I just couldn’t relate. While I have always enjoyed and preffered the stories that were raw and honest, possibly even beautiful, like these ones, the last words I would use to describe that enjoyment would be romantic or desireable. Those kinds of stories are despairing and completely undesireable to me. While we both understand them to be tragic, I do not in anyway find solace or shelter in the tragic.
I realized for me, there is a similar kind of romantic desire towards meekness, or like a controlled unraveling with a greater purpose. While they would be reading Into the Wild, I’m reading Che Guevara or Nelson Mandela. There has always been something inside of me that identifies with these grand causes and the lives that unravel for those causes. I can picture my life ending that way. Death is still the end. Unraveling of a life is still happening and the tragic is very much present, but it is for something bigger than that person.

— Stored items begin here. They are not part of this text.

Te -10.416 -0.005 8.088
Te -10.419 4.154 8.055
Te -10.415 8.307 8.092
Ge -12.127 -6.212 9.074

One interstitial Ge atom (As5Ge16Li5Te25, charge +4), loosely relaxed in r2SCAN+rVV10:
51
Lattice="-5.3626 0 9.0827 -7.0015 10.3791 0.0075 -7.0015 -10.3791 0.0075" pbc="T T T"
Li -6.885 -6.233 0.037
Li -6.85 -1.921 0.121
Li -13.863 -0.171 0.132
Li -7.16 1.962 0.101
Li -7.16 6.338 0.103
Te -8.831 -4.054 0.781
Te -1.819 1.991 0.766
Te -2.054 -2.016 0.929
Te -9.051 -0.055 0.934
Te -8.942 4.163 0.851
As -5.116 4.156 1.593
Ge -9.742 -6.225 1.929
As -10.826 2.027 2.028
As -10.823 6.263 2.027
As -10.823 -2.002 2.096
As -3.824 -0.079 2.09
Te -5.704 -2.05 2.665
Te -12.7 -0.001 2.67
Te -6.002 1.872 2.675
Te -12.698 4.163 2.711
Te -5.998 6.452 2.677
Ge -7.581 -4.096 3.903
Ge -14.587 2.016 3.909
Ge -7.757 4.142 3.863
Ge -14.784 -2.05 3.969
Ge -7.776 -0.029 3.954
Te -9.609 -10.321 4.491
Te -9.411 -6.218 4.54
Te -9.606 -2.12 4.488
Te -9.636 2.069 4.484
Te -9.632 6.247 4.484
Ge -11.819 4.145 5.436
Ge -11.694 -8.298 5.636
Ge -11.694 -4.169 5.632
Ge -11.631 0.002 5.629
Ge -11.635 8.289 5.62
Te -13.478 -6.225 6.342
Te -13.46 -2.1 6.41
Te -6.459 0.029 6.402
Te -13.443 2.042 6.378
Te -13.443 6.269 6.378
Ge -15.534 -4.115 7.461
Ge -8.533 2.027 7.454
Ge -8.62 -2.045 7.579
Ge -15.624 -0.044 7.584
Ge -15.547 4.145 7.557
Te -10.379 4.153 8.036
Te -10.381 -4.179 8.139
Te -17.38 2.102 8.148
Te -10.391 0.055 8.157
Te -10.392 8.247 8.151

One interstitial Ge atom (As5Ge16Li5Te25, charge -2), loosely relaxed in r2SCAN+rVV10:
51
Lattice="-5.3626 0 9.0827 -7.0015 10.3791 0.0075 -7.0015 -10.3791 0.0075" pbc="T T T"
Li -14.006 0.036 0.067
Li -7.012 2.021 0.066
Li -6.977 -6.555 0.215
Li -6.96 -1.729 0.247
Li -7.053 6.219 0.182
Te -2.098 -2.01 0.853
Te -9.088 4.086 0.855
Te -9.119 -0.086 0.97
Te -2.114 2.175 0.959
As -10.728 6.224 1.806
As -10.928 -6.193 2.043
Ge -9.544 -4.168 1.954
As -10.938 -2.149 2.08
As -11.036 2.135 2.146
As -4.044 -0.08 2.158
Te -13.049 0.163 2.693
Te -6.05 1.914 2.696
Te -5.999 6.236 2.729
Te -5.863 -6.143 2.811
Te -5.859 -2.153 2.816
Ge -14.775 -2.026 3.719
Ge -7.781 4.088 3.719
Ge -7.697 -0.022 3.824
Ge -14.7 2.097 3.835
Ge -7.977 -4.163 3.895
Te -9.725 6.238 4.376
Te -2.769 0.005 4.499
Te -9.766 2.074 4.498
Te -9.806 -6.235 4.663
Te -9.809 -2.073 4.667
Ge -11.725 -4.158 5.517
Ge -11.762 0.05 5.565
Ge -4.762 2.014 5.561
Ge -11.764 4.223 5.626
Ge -11.755 8.228 5.657
Te -13.658 -1.987 6.186
Te -6.661 4.071 6.181
Te -6.529 -0.031 6.434
Te -13.528 2.12 6.434
Te -13.45 6.228 6.709
Ge -8.671 6.22 7.16
Ge -8.602 -6.222 7.415
Ge -8.6 -2.111 7.42
Ge -15.64 -0.065 7.585
Ge -8.637 2.127 7.572
Te -10.514 -8.305 8.113
Te -10.308 -4.158 8.102
Te -10.518 0.008 8.094
Te -17.376 -2.152 8.315
Te -10.369 4.235 8.312
Te -13.572 -4.135 8.931

One interstitial Ge atom (As5Ge16Li5Te25, charge -4), loosely relaxed in r2SCAN+rVV10:
51
Lattice="-5.3626 0 9.0827 -7.0015 10.3791 0.0075 -7.0015 -10.3791 0.0075" pbc="T T T"
Li -13.934 -0.052 0.014
Li -6.936 2.125 0.013
Li -6.995 -6.594 0.241
Li -6.992 -1.703 0.245
Li -6.927 6.223 0.151
Te -2.156 -1.969 0.92
Te -9.151 4.041 0.926
Te -9.168 -0.09 1.099
Te -2.156 2.165 1.083
As -10.805 6.23 1.827
As -10.888 -6.253 2.008
Ge -9.572 -4.162 1.97
As -10.891 -2.069 2.026
As -4.065 -0.076 1.964
As -11.051 2.132 1.965
Te -13.072 0.149 2.682
Te -6.075 1.92 2.681
Te -5.874 -6.188 2.808
Te -5.874 -2.112 2.804
Te -6.062 6.229 2.766
Ge -14.767 -2.029 3.726
Ge -7.796 0.012 3.723
Ge -14.79 2.063 3.731
Ge -7.767 4.102 3.722
Ge -7.967 -4.162 3.891
Te -9.799 6.235 4.431
Te -9.812 -6.241 4.723
Te -9.82 -2.069 4.727
Te -2.795 0.001 4.654
Te -9.795 2.081 4.659
Ge -11.709 -4.154 5.524
Ge -11.67 0.083 5.59
Ge -4.673 1.982 5.585
Ge -11.72 4.154 5.659
Ge -11.716 8.3 5.666
Te -13.665 -1.993 6.213
Te -6.663 4.067 6.203
Te -6.546 -0.006 6.487
Te -13.545 2.087 6.492
Te -13.46 6.228 6.763
Ge -8.579 6.218 7.11
Ge -15.678 0.005 7.342
Ge -8.674 2.058 7.337
Ge -8.559 -6.19 7.391
Ge -8.563 -2.128 7.393
Te -10.501 -8.302 8.132
Te -10.298 -4.155 8.132
Te -10.506 0.003 8.128
Te -17.325 -2.147 8.309
Te -10.324 4.221 8.311
Te -13.543 -4.146 8.978

One interstitial Ge atom (As5Ge16Li5Te25, charge +1, atomic moments summing to 0.5 μB), relaxed in r2SCAN+rVV10:
51
Lattice="-5.3626 0 9.0827 -7.0015 10.3791 0.0075 -7.0015 -10.3791 0.0075" pbc="T T T"
Li -6.992 2.018 0.047
Li -6.958 -2.054 0.059
Li -13.963 -0.027 0.064
Li -6.991 6.268 0.052
Te -8.931 -4.035 0.721
Te -1.946 1.968 0.716
Te -2.009 -2.073 0.807
Te -9.008 0.004 0.819
Te -8.995 4.155 0.881
As -4.144 4.143 1.832
As -10.738 2.088 1.888
As -10.731 6.205 1.888
As -10.809 -2.095 1.96
As -3.8 0.004 1.958
Li -8.497 -6.228 2.245
Te -5.779 -2.062 2.636
Te -12.783 0.007 2.638
Te -5.787 2.102 2.579
Te -12.689 4.16 2.606
Te -5.783 6.226 2.583
Ge -7.723 4.15 3.685
Ge -14.623 -2.015 3.797
Ge -7.628 -0.07 3.791
Ge -7.629 -4.066 3.887
Ge -14.63 1.989 3.888
Te -9.622 -2.07 4.404
Te -2.618 0.016 4.402
Te -9.611 2.085 4.378
Te -9.612 6.236 4.383
Te -9.67 -6.217 4.649
Ge -11.664 -8.254 5.528
Ge -11.662 -4.215 5.527
Ge -11.67 0.009 5.521
Ge -11.566 4.146 5.502
Ge -11.665 8.289 5.527
Te -13.481 -2.038 6.31
Te -6.486 -0.026 6.31
Te -13.435 2.109 6.349
Te -6.528 4.156 6.274
Te -13.43 6.206 6.355
Ge -8.599 -6.238 7.332
Ge -8.5 -2.002 7.426
Ge -15.503 -0.09 7.44
Ge -8.609 2.095 7.394
Ge -8.6 6.19 7.398
Te -10.403 -8.3 8.078
Te -10.404 -4.158 8.08
Te -10.405 -0.007 8.098
Te -10.427 4.154 8.103
Te -10.402 8.314 8.107
Ge -12.166 -6.225 9.041

One interstitial Ge atom (As5Ge16Li5Te25, charge +3, atomic moments summing to 0.7 μB), loosely relaxed in r2SCAN+rVV10:
51
Lattice="-5.3626 0 9.0827 -7.0015 10.3791 0.0075 -7.0015 -10.3791 0.0075" pbc="T T T"
Li -6.946 -6.236 0.066
Li -6.871 -1.938 0.118
Li -13.881 -0.15 0.128
Li -7.075 1.958 0.132
Li -7.078 6.343 0.13
Te -8.917 -4.079 0.809
Te -1.907 2.017 0.799
Te -8.94 4.162 0.85
Te -1.993 -2.065 0.926
Te -8.989 -0.003 0.933
As -5.408 4.157 1.544
Ge -9.992 -6.223 1.895
As -10.829 2.059 1.984
As -10.827 6.228 1.986
As -10.799 -1.954 2.127
As -3.806 -0.124 2.117
Te -5.711 -2.099 2.655
Te -12.706 0.041 2.659
Te -12.727 4.161 2.669
Te -12.856 -3.823 2.757
Te -5.864 1.768 2.758
Ge -7.588 -4.118 3.888
Ge -7.739 -0.059 3.939
Ge -14.591 2.039 3.894
Ge -7.758 4.141 3.868
Ge -14.75 -2.024 3.951
Te -9.469 -6.219 4.49
Te -9.608 -2.106 4.524
Te -16.608 0.046 4.53
Te -9.621 2.07 4.451
Te -9.62 6.243 4.452
Ge -11.793 4.144 5.425
Ge -11.675 -8.319 5.637
Ge -11.674 -4.148 5.634
Ge -11.641 -0.004 5.631
Ge -11.641 8.297 5.623
Te -13.455 -6.224 6.347
Te -13.455 -2.083 6.429
Te -6.452 0.011 6.421
Te -13.445 2.061 6.382
Te -13.444 6.251 6.381
Ge -15.522 -4.101 7.44
Ge -8.519 2.015 7.435
Ge -8.591 -2.067 7.588
Ge -15.588 -0.023 7.594
Ge -15.563 4.146 7.553
Te -10.344 4.155 7.932
Te -10.381 0.041 8.149
Te -10.379 -4.17 8.182
Te -17.379 -2.115 8.151
Te -17.376 2.095 8.191

In 4.53 6.583 1.648
O 7.409 9.417 1.564
O 4.348 11.465 1.669
O 7.402 2.526 2.016
In 8.285 7.494 2.038
Sn 12.64 11.96 1.963
O 12.585 8.954 2.142
O 8.72 5.356 2.328
In 5.397 9.597 2.305
O 2.041 2.965 2.42
In 1.204 5.046 2.448
In 10.658 4.315 2.491
O 11.823 6.095 2.562
O 2.737 6.399 2.743
O 6.607 0.077 2.793
O 4.505 1.756 2.949
In 9.857 1.089 2.959
O 1.58 12.545 3.125
Ga 4.832 12.409 3.156
O 2.707 9.3 3.41
O 5.138 7.78 3.494
O 9.182 10.438 3.507
O 11.466 12.516 3.6
In 6.627 2.111 3.852
Ga 12.442 8.77 3.909
O 5.48 10.753 4.04
In 2.502 1.709 4.061
O 8.102 7.468 4.139
O 11.069 2.446 4.191
O 6.401 4.313 4.172
O 10.788 8.066 4.281
In 7.501 11.412 4.339
O 8.414 0.821 4.449
O 0.479 4.683 4.358
In 2.32 11.048 4.394
In 3.05 7.54 4.522
O 10.098 4.859 4.575
In 8.126 5.396 4.641
O 0.262 10.383 4.57
O 3.776 0.045 4.698
Ga 9.287 9.058 4.791
In 11.736 6.14 4.883
O 0.837 7.604 4.957
Ga 11.879 0.929 5.152
O 3.021 3.377 5.25
In 6.261 7.901 5.329
In 4.752 4.38 5.449
O 0.957 1.597 5.605
O 7.615 9.547 5.573
Ga 10.363 3.262 5.736
O 4.404 6.465 5.8
O 6.115 1.907 5.872
In 1.09 3.768 6.138
Ga 11.991 10.585 6.089
O 8.508 3.359 6.175
O 10.237 10.019 6.247
In 5 0.206 6.439
O 2.495 11.139 6.438
O 7.012 12.059 6.385
In 8.213 1.21 6.517
O 10.465 1.421 6.473
O 7.336 6.199 6.567
O 12.243 12.274 6.587
O 11.641 4.172 6.682
O 11.42 7.095 6.792
O 2.666 8.325 6.884
O 1.323 5.813 7.006
O 5.332 8.852 7.033
Sn 0.731 7.736 7.104
In 1.562 0.205 7.4
O 5.132 4.147 7.479
O 12.51 9.494 7.529
O 3.532 1.059 7.618
In 7.206 4.197 7.587
In 6.91 10.313 7.586
Sn 3.497 9.973 7.795
In 4.266 6.991 7.922
In 10.968 5.582 8.111
O 8.444 8.97 8.129
Sn 10.472 9.276 8.149
O 4.96 11.367 8.076
O 1.77 3.454 8.169
In 10.865 0.332 8.325
O 8.784 0.792 8.502
In 3.714 2.923 8.565
O 9.005 5.135 8.568
In 8.15 7.039 8.595
O 0.117 1.047 8.705
Sn 1.35 5.272 8.96
O 2.333 11.233 8.993
O 10.709 10.995 9.111
O 3.308 5.66 9.197
O 0.761 7.295 9.156
O 6.104 6.898 9.266
O 10.367 7.605 9.251
O 3.954 8.718 9.325
O 7.319 3.365 9.476
O 12.133 4.708 9.487
H 5.924 7.832 9.51
O 7.461 11.017 9.56
In 4.101 12.502 9.774
O 5.933 0.942 9.9
O 2.717 1.335 10.128
Sn 7.918 0.222 10.248
Ga 0.914 1.166 10.342
O 4.515 3.541 10.379
In 8.712 4.429 10.623
In 1.498 10.631 10.819
O 9.998 0.258 10.893
O 8.45 6.616 10.883
Sn 6.16 2.682 11.014
O 1.366 5.544 11.073
O 12.057 9.185 11.119
O 0.276 12.206 11.097
Sn 0.593 7.496 11.214
In 3.405 5.014 11.297
O 6.281 8.787 11.306
Ga 7.413 10.209 11.259
In 11.063 11.128 11.298
O 0.313 2.496 11.448
In 10.051 7.969 11.398
In 4.185 8.879 11.434
O 2.095 8.812 11.534
O 3.587 11.205 11.488
O 7.938 1.782 11.646
O 10.257 3.57 11.554
In 12.121 4.475 11.59
In 6.511 6.634 11.642
O 9.205 9.894 11.732
O 6.942 4.456 11.929
O 11.516 6.545 11.927
O 4.437 6.635 11.994
O 7.14 11.875 11.985
In 10.166 1.632 12.462

A periodic cell (Ga10HIn40O95Sn10, charge +1), relaxed in HSE06:
156
Lattice="12.6577 0 0 0 12.6577 0 0 0 12.6577" pbc="T T T"
O 5.427 1.921 0.081
O 2.705 3.715 0.082
Ga 3.065 11.969 0.493
O 2.714 1.102 0.594
Sn 1.089 2.381 0.641
O 0.911 7.267 0.564
In 7.114 0.757 0.84
O 11.24 11.053 0.839
O 1.509 10.97 0.857
O 12.318 1.039 0.996
O 12.626 4.065 1.006
O 10.028 8.019 0.978
O 4.02 8.656 0.953
O 6.609 6.616 1.104
O 9.1 0.072 1.27
Sn 3.992 2.718 1.252
Ga 11.794 7.42 1.285
In 7.025 4.441 1.428
In 1.93 8.923 1.417
In 9.266 10.547 1.38
O 10.073 2.636 1.591
O 4.921 4.479 1.622
In 4.517 6.576 1.645
O 7.416 9.418 1.562
O 4.344 11.451 1.662
O 7.413 2.543 2.034
In 8.279 7.496 2.027
Sn 12.644 11.996 1.952
O 12.577 8.923 2.171
O 8.692 5.353 2.332
In 5.399 9.585 2.281
O 2.054 2.959 2.413
In 10.612 4.328 2.502
In 1.198 5.006 2.483
O 11.813 6.063 2.557
O 2.722 6.377 2.736
O 6.603 0.094 2.787
O 4.505 1.754 2.943
In 9.852 1.096 2.971
Ga 4.839 12.395 3.143
O 1.571 12.545 3.138
O 2.681 9.297 3.423
O 5.12 7.785 3.487
O 9.167 10.436 3.504
O 11.476 12.54 3.581
In 6.622 2.11 3.855
Ga 12.434 8.761 3.933
O 5.51 10.741 4.001
In 2.515 1.709 4.059
O 8.08 7.469 4.121
O 11.047 2.443 4.205
O 6.401 4.297 4.233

There seems to be a spectrum of meaning that is present. Maybe the far side is the romanticism with death consumed by meaninglessness and the other side is a romanticism with death full of meaning. Yes, yes, I know that meaning and meaninglessness are subjective terms – but they are helpful to explain what is going on here not just with the one who experiences it but also the onlooker. Is this a thing? Is there anyone that explores this spectrum and how it is present within us?